How to Install a Roof Window in a Garden Shed

A dark shed is a frustrating shed. You end up squinting at labels, knocking things over, or dragging items outside just to get a proper look at them. Adding a roof window is one of the most effective fixes, and it’s well within reach for most DIYers with basic tools and a free weekend.

You don’t need to replace the whole roof to do it. A simple glazed insert, cut into the existing roofing material, will let in far more light than a side window and won’t eat into your wall space. Let’s take a closer look at how it all works, from the first pencil mark to the final bead of sealant.

What You’ll Need Before You Start

Getting your materials together before you pick up a saw will save you a lot of back-and-forth. You’ll need:

  • A pencil, tape measure and straightedge
  • A jigsaw or circular saw
  • Timber battens for the frame (treated softwood works well)
  • Screws, weatherproof sealant, and roofing felt tape
  • Your glazing material of choice

It’s also worth checking the pitch and condition of your shed roof. A steeper pitch will drain water more effectively, but even a shallow-pitch roof can work if you seal it properly.

What to Use for the Glazing

Your choice of glazing material makes a big difference, both to how easy the job is and how well it holds up over time.

Glass is heavy, fragile, and awkward to cut to size on a DIY basis. Acrylic scratches easily and can crack under impact. For a shed roof window, a transparent polycarbonate panel is by far the best option. Polycarbonate is more than 200 times stronger than glass, about half the weight, and it won’t shatter if a branch or tool drops onto it. It also transmits around 89% of visible light, so you’ll get a very similar result to glass without the associated risks.

You can order it cut to size, which means you can have a panel ready to drop straight in once your aperture is cut. A thickness of 4mm is usually sufficient for a fixed shed roof insert.

How to Cut the Aperture

Pick a section of roof that sits between two rafters. The gap between rafters in most garden sheds is around 400mm to 600mm, which gives you a workable opening without needing to cut through structural timber.

Mark out your rectangle with a pencil and straightedge. Drill a starter hole in each corner, then use a jigsaw to cut along your lines. Work carefully at the edges and keep the cut square. An irregular opening will make sealing harder later.

Once the section is removed, check the cut edges. If the roofing felt is torn or lifting around the hole, trim it back neatly with a craft knife before you fit the frame.

Framing the Opening

The frame has two jobs: to support the glazing panel and to give you a raised lip that keeps water out. Cut four lengths of treated timber batten to form a box around the inside of the opening, and screw them in place against the existing rafters and roof boards.

Aim for the frame to sit proud of the roofline by around 10-15mm. This creates a slight kerb that helps deflect rainwater away from the edges of the panel. If your roof is very shallow in pitch, you can increase this slightly for extra protection.

Positioning the Panel

Drop your polycarbonate panel onto the frame and check the fit before you fix anything. There should be a few millimetres of overlap on each side so the panel sits fully on the timber, not just bridging the gap. If it’s too tight, trim the panel with a fine-toothed saw or score-and-snap along the edge.

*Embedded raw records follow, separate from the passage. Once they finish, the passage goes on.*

N 1.873 3.211 10.251
Ga -2.44 4.589 10.272
Ga 0.338 6.053 10.342
Ga 3.157 7.548 10.336
N -0.598 7.758 10.253
Ga 5.911 9.043 10.337
Ga 5.341 0.138 10.877
Ga 8.168 1.603 10.887
Ga 0.091 3.175 10.876
Ga 2.9 4.689 10.872
Ga -2.397 7.702 10.875
N 1.699 0.193 11.136
N 4.496 1.721 11.138
N 7.289 3.22 11.135
N -0.777 4.745 11.138
N 2.028 6.259 11.135
N 4.817 7.775 11.142
Ga 5.716 6.12 11.261
Co 6.859 4.067 12.771
Co 5.877 5.83 13.66
Co 7.128 4.12 14.912

A slab (Co3Ga48N48, net moment 7 μB), relaxed in r2SCAN+rVV10 with the first 48 atoms held:
99
Lattice="10.8451 0 0 -4.9375 9.0948 0 0 0 27.6" pbc="T T F"
N 8.517 0.959 2
N 0.464 2.475 2
N 3.256 3.991 2
N 6.048 5.507 2
N -2.005 7.022 2
N 0.787 8.538 2
Ga 1.319 0.9 2.248
Ga 4.111 2.416 2.248
Ga 6.903 3.932 2.248
Ga -1.15 5.448 2.248
Ga 1.642 6.964 2.248
Ga 4.434 8.479 2.248
Ga 6.825 0.746 2.797
Ga -1.228 2.262 2.797
Ga 1.564 3.778 2.797
Ga 4.356 5.293 2.797
Ga -3.697 6.809 2.797
Ga -0.904 8.325 2.797
N 3.105 0.939 2.882
N 5.898 2.455 2.882
N -2.156 3.97 2.882
N 0.637 5.486 2.882
N 3.429 7.002 2.882
N -4.624 8.518 2.882
N 7.118 0.207 4.729
N -0.935 1.723 4.729
N 1.857 3.238 4.729
N 4.649 4.754 4.729
N -3.404 6.27 4.729
N -0.612 7.786 4.729
Ga -0.011 0.02 4.779
Ga 2.781 1.536 4.779
Ga 5.573 3.052 4.779
Ga -2.48 4.567 4.779
Ga 0.312 6.083 4.779
Ga 3.105 7.599 4.779
N 1.699 0.199 5.649
Ga 8.215 1.514 5.622
N 4.491 1.715 5.649
Ga 0.162 3.03 5.622
N 7.284 3.231 5.649
Ga 2.955 4.546 5.622
N -0.77 4.747 5.649
Ga 5.747 6.062 5.622
N 2.023 6.263 5.649
Ga -2.306 7.578 5.622
N 4.815 7.778 5.649
Ga 0.486 9.093 5.622
Ga 1.406 0.76 7.53
N 8.537 0.966 7.477
Ga 4.16 2.276 7.477
N 0.481 2.487 7.506
Ga 6.994 3.815 7.476
N 3.247 3.989 7.463
Ga -1.08 5.298 7.531
N 6.054 5.513 7.463
Ga 1.707 6.809 7.507
N -2.025 7.015 7.506
Ga 4.529 8.341 7.507
N 0.771 8.525 7.477
Ga 6.831 0.736 8.316
N 5.905 2.441 8.299
Ga 4.321 5.36 8.323
Ga -1.23 2.297 8.367
Ga 1.582 3.821 8.418
N 0.614 5.505 8.419
Ga 7.102 6.819 8.419
N 3.401 7.054 8.366
Ga -0.932 8.345 8.367
N -4.629 8.547 8.419
N 3.114 0.981 8.453
N 8.649 3.986 8.453
Ga 5.557 3.085 10.045
N 4.654 4.749 10.086
N 7.14 0.168 10.217
N -0.918 1.701 10.278
N 1.914 3.245 10.327
N 7.405 6.226 10.328
Ga 3.146 7.521 10.31
N -0.602 7.758 10.278
Ga 2.803 1.534 10.389
Ga 8.355 4.549 10.391
Ga 0.354 6.028 10.359
Ga 5.92 9.051 10.359
Ga 5.38 0.107 10.875
Ga 8.149 1.612 10.875
Ga 0.117 3.174 10.912
Ga -2.401 7.696 10.912
N 2.039 6.25 11.117
N 4.815 7.759 11.116
N 1.721 0.203 11.158
N 4.595 1.767 11.174
N 7.183 3.173 11.175
N -0.784 4.73 11.159
Ga 3.015 4.663 11.186
Ga 5.618 6.077 11.189
Co 5.661 2.88 12.495
Co 4.653 4.748 13.156
Co 5.62 2.971 14.653

A slab (Co3Ga48N48, net moment 5 μB), relaxed in PBEsol with the first 48 atoms held:
99
Lattice="10.8451 0 0 -4.9375 9.0948 0 0 0 27.6" pbc="T T F"
N 8.517 0.959 2
N 0.464 2.475 2
N 3.256 3.991 2
N 6.048 5.507 2
N -2.005 7.022 2
N 0.787 8.538 2
Ga 1.319 0.9 2.248
Ga 4.111 2.416 2.248
Ga 6.903 3.932 2.248
Ga -1.15 5.448 2.248
Ga 1.642 6.964 2.248
Ga 4.434 8.479 2.248
Ga 6.825 0.746 2.797
Ga -1.228 2.262 2.797
Ga 1.564 3.778 2.797
Ga 4.356 5.293 2.797
Ga -3.697 6.809 2.797
Ga -0.904 8.325 2.797
N 3.105 0.939 2.882
N 5.898 2.455 2.882
N -2.156 3.97 2.882
N 0.637 5.486 2.882
N 3.429 7.002 2.882
N -4.624 8.518 2.882
N 7.118 0.207 4.729
N -0.935 1.723 4.729
N 1.857 3.238 4.729
N 4.649 4.754 4.729
N -3.404 6.27 4.729
N -0.612 7.786 4.729
Ga -0.011 0.02 4.779
Ga 2.781 1.536 4.779
Ga 5.573 3.052 4.779
Ga -2.48 4.567 4.779
Ga 0.312 6.083 4.779
Ga 3.105 7.599 4.779
N 1.699 0.199 5.649
Ga 8.215 1.514 5.622
N 4.491 1.715 5.649
Ga 0.162 3.03 5.622
N 7.284 3.231 5.649
Ga 2.955 4.546 5.622
N -0.77 4.747 5.649
Ga 5.747 6.062 5.622
N 2.023 6.263 5.649
Ga -2.306 7.578 5.622
N 4.815 7.778 5.649
Ga 0.486 9.093 5.622
Ga 1.394 0.769 7.498
N 8.513 0.957 7.462
Ga 4.19 2.272 7.519
N 0.467 2.477 7.462
Ga 6.976 3.784 7.511
N 3.243 3.984 7.497
Ga -1.066 5.306 7.511
N 6.042 5.501 7.486
Ga 1.719 6.819 7.519
N -1.997 7.025 7.486
Ga 4.503 8.345 7.498
N 0.8 8.545 7.497
Ga -1.261 2.323 8.337
Ga 6.835 0.792 8.399
N 3.082 0.951 8.427
N 5.88 2.483 8.422
Ga 1.52 3.794 8.398
N -2.184 4.024 8.396
Ga 4.34 5.307 8.366
N 0.622 5.516 8.422
Ga -3.697 6.809 8.355
N 3.432 7.028 8.427
Ga -0.907 8.347 8.366
N -4.622 8.514 8.392
N -0.931 1.716 10.097
Ga -0.024 0.044 10.207
N 7.149 0.197 10.275
Ga 2.834 1.553 10.315
N 1.848 3.207 10.275
N 4.674 4.72 10.279
N -3.387 6.239 10.279
Ga 3.061 7.564 10.316
N -0.597 7.746 10.28
Ga 5.644 2.994 10.37
Ga -2.427 4.47 10.353
Ga 0.322 5.992 10.37
Ga 5.369 0.139 10.89
Ga 2.867 4.668 10.89
Ga 5.688 6.163 10.931
Ga -2.359 7.681 10.931
N 1.698 0.208 11.195
Ga 8.273 1.576 11.185
N 4.497 1.709 11.17
Ga 0.079 3.015 11.185
N 7.319 3.192 11.172
N -0.756 4.696 11.172
N 2.025 6.254 11.17
N 4.808 7.784 11.195
Co 0.714 1.023 12.573
Co 4.661 9.053 12.573
Co -1.101 2.03 13.26

A slab (Co3Ga48N48, net moment 5 μB), relaxed in rev-vdW-DF2 with the first 48 atoms held:
99
Lattice="10.8451 0 0 -4.9375 9.0948 0 0 0 27.6" pbc="T T F"
N 8.517 0.959 2
N 0.464 2.475 2
N 3.256 3.991 2
N 6.048 5.507 2
N -2.005 7.022 2
N 0.787 8.538 2
Ga 1.319 0.9 2.248
Ga 4.111 2.416 2.248
Ga 6.903 3.932 2.248
Ga -1.15 5.448 2.248
Ga 1.642 6.964 2.248
Ga 4.434 8.479 2.248
Ga 6.825 0.746 2.797
Ga -1.228 2.262 2.797
Ga 1.564 3.778 2.797
Ga 4.356 5.293 2.797
Ga -3.697 6.809 2.797
Ga -0.904 8.325 2.797
N 3.105 0.939 2.882
N 5.898 2.455 2.882
N -2.156 3.97 2.882
N 0.637 5.486 2.882
N 3.429 7.002 2.882
N -4.624 8.518 2.882
N 7.118 0.207 4.729
N -0.935 1.723 4.729
N 1.857 3.238 4.729
N 4.649 4.754 4.729
N -3.404 6.27 4.729
N -0.612 7.786 4.729
Ga -0.011 0.02 4.779
Ga 2.781 1.536 4.779
Ga 5.573 3.052 4.779
Ga -2.48 4.567 4.779
Ga 0.312 6.083 4.779
Ga 3.105 7.599 4.779
N 1.699 0.199 5.649
Ga 8.215 1.514 5.622
N 4.491 1.715 5.649
Ga 0.162 3.03 5.622
N 7.284 3.231 5.649
Ga 2.955 4.546 5.622
N -0.77 4.747 5.649
Ga 5.747 6.062 5.622
N 2.023 6.263 5.649
Ga -2.306 7.578 5.622
N 4.815 7.778 5.649
Ga 0.486 9.093 5.622
Ga 1.397 0.767 7.515
N 8.514 0.959 7.479
Ga 4.192 2.27 7.537
N 0.466 2.478 7.479
Ga 6.978 3.78 7.53
N 3.243 3.985 7.511
Ga -1.064 5.302 7.53
N 6.042 5.501 7.5
Ga 1.72 6.816 7.537
N -1.997 7.025 7.5
Ga 4.503 8.341 7.515
N 0.799 8.546 7.511
Ga 6.836 0.787 8.432
Ga -1.257 2.315 8.381
Ga 1.524 3.791 8.432
N -2.183 4.021 8.434
Ga 4.342 5.304 8.4
Ga -3.695 6.806 8.388
Ga -0.905 8.343 8.4
N -4.622 8.514 8.424
N 3.082 0.951 8.463
N 5.88 2.483 8.46
N 0.623 5.517 8.46
N 3.431 7.029 8.463
N -0.931 1.714 10.159
Ga -0.02 0.037 10.251
N 7.15 0.2 10.322
N 1.845 3.207 10.322
N 4.672 4.722 10.324
N -3.388 6.24 10.322
N -0.597 7.749 10.325
Ga 2.833 1.547 10.365
Ga 5.642 2.993 10.423
Ga -2.427 4.471 10.404
Ga 0.324 5.994 10.423
Ga 3.067 7.562 10.365
Ga 5.374 0.132 10.979
Ga 2.87 4.66 10.979
Ga 5.695 6.151 11.021
Ga -2.353 7.669 11.021
N 4.492 1.711 11.246
N 7.314 3.199 11.245
N -0.759 4.704 11.246
N 2.026 6.26 11.246
N 1.691 0.207 11.263
Ga 8.271 1.573 11.265
Ga 0.083 3.015 11.265
N 4.813 7.79 11.263
Co 0.731 1.016 12.683
Co 4.657 9.036 12.684
Co -1.103 2.033 13.382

Once you’re happy with the fit, pre-drill the fixing holes to avoid cracking the sheet. Use pan-head screws with neoprene washers, which will seal around the fixing point and allow for a small amount of movement as the material expands in warm weather.

Sealing for Weather Resistance

This is the step that separates a roof window that lasts from one that leaks. Apply a bead of clear weatherproof sealant around the perimeter of the frame before you set the panel down. Once the panel is screwed in place, run a second bead along the outer edge where the panel meets the timber.

For added protection, particularly on low-pitch roofs, cover the timber frame edges with self-adhesive roofing felt tape. This will bridge the joint between the existing roofing material and the timber frame, and it’s cheap insurance against water ingress.

Leave the sealant to cure fully before you test the window with a hose. It’s much easier to spot any gaps at this point than after the first rainstorm.

Final Overview

Installing a roof window in a garden shed is a straightforward project if you plan carefully and take your time with the sealing stage. Cut between the rafters, build a simple raised frame, use polycarbonate for the glazing, and seal every joint properly. Done right, you’ll have a weathertight, light-filled shed that’s genuinely pleasant to work in.